### PASSAGE
□ □ □ □ □

Football is Scandalous

 

I’m a big sports fan, especially football but the huge noise that was made a few months back and is now being renewed over the off field and on field behavior of professional football players has gotten so blown out of proportion that it has become ludicrous. Is this part or any part of sports as newsworthy as wars and starving kids? If you really think so then you are definitely part of the problem. The media obviously thinks so and they continually make it the hot topic of the week. They did that back when the players all seemed to be beating their wives or kids. They do it when some player is dumb enough to get caught using drugs and now they are doing it about how much air is in a football. I expect the next big bruhaha is going to be about whether the grass has been trained to grow leaning north or south at the Meadowlands.

 

The media viciously attacked Roger Goodell, president of the NFL for his mishandling of Ray Rice and other wife beaters and criminals in that sport, but why was he dealing with that stuff at all? Is Jamie Dimon supposed to deal with his Chief accountant when he beats the crap out of his wife and throws her down an airshaft at The Plaza? Is the President of General Motors supposed to discipline his head of design when he paddles his kid’s ass for smoking? Of course not; the important offenses are criminal acts and though many of you don’t believe this, we have law enforcement agencies whose job it is to handle crimes in this country.

□ □ □ □ □

According to the text on football scandals, whose job is it to handle crimes in this country?

### DATASET CONTENT
□ □ □ □ □

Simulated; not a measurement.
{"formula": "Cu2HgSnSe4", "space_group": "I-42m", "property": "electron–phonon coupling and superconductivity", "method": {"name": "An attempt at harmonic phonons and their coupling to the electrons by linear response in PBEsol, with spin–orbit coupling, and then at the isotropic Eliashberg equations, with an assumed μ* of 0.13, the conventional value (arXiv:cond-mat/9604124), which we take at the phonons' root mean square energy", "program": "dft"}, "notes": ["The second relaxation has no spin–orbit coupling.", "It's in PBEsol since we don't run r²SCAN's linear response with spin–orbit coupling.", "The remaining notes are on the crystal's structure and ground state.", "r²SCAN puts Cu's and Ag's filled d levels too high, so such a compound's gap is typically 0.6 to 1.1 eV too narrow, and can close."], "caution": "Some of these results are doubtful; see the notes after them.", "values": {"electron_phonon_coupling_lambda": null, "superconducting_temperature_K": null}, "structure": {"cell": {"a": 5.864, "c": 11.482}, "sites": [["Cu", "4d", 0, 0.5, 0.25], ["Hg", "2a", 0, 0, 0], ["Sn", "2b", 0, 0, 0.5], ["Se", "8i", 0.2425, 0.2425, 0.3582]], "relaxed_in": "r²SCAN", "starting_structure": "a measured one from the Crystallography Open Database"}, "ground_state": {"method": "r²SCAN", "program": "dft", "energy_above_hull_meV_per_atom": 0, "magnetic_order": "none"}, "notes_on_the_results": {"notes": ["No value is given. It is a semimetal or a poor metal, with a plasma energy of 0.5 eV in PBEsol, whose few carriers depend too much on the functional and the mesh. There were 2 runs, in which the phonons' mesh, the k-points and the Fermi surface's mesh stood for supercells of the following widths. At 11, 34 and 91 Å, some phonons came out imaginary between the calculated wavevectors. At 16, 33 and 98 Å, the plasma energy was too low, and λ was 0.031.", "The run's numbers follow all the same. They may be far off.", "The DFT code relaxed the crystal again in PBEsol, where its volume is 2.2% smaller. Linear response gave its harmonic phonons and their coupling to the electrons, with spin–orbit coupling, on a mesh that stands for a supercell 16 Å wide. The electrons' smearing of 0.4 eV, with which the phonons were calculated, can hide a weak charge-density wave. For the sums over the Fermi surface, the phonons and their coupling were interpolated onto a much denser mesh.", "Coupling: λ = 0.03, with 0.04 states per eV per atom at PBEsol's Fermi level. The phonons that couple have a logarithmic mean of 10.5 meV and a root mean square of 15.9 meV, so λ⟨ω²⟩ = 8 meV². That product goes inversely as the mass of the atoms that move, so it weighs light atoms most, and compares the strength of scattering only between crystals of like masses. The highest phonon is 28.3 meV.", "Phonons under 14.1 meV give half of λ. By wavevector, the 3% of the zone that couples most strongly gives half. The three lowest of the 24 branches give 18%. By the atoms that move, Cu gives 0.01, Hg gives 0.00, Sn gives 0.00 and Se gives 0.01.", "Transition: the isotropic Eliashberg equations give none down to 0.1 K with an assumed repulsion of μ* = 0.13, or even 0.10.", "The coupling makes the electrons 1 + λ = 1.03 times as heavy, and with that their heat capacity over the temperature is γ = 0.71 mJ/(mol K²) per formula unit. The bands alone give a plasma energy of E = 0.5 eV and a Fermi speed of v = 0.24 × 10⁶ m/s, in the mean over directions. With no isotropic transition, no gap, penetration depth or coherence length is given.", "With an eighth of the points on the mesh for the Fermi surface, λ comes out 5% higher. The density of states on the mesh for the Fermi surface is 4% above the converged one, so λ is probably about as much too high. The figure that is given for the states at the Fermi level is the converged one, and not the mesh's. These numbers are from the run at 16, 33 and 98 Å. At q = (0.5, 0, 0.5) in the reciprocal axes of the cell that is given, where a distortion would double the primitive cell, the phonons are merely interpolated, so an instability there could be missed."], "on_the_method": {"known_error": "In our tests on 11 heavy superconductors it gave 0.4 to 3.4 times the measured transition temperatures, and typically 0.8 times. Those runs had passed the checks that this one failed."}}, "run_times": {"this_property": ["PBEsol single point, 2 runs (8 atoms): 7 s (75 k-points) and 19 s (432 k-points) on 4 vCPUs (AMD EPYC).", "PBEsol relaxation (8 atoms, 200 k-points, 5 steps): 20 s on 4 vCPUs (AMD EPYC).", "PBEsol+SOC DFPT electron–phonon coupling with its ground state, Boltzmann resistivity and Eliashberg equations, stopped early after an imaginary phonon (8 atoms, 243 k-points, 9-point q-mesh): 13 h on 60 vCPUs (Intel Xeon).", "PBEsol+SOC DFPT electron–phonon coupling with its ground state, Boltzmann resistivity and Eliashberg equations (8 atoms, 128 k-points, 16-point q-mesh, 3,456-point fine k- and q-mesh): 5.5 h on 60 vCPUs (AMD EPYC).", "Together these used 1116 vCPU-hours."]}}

□ □ □ □ □

### RESPONSE AREA
Law enforcement agencies.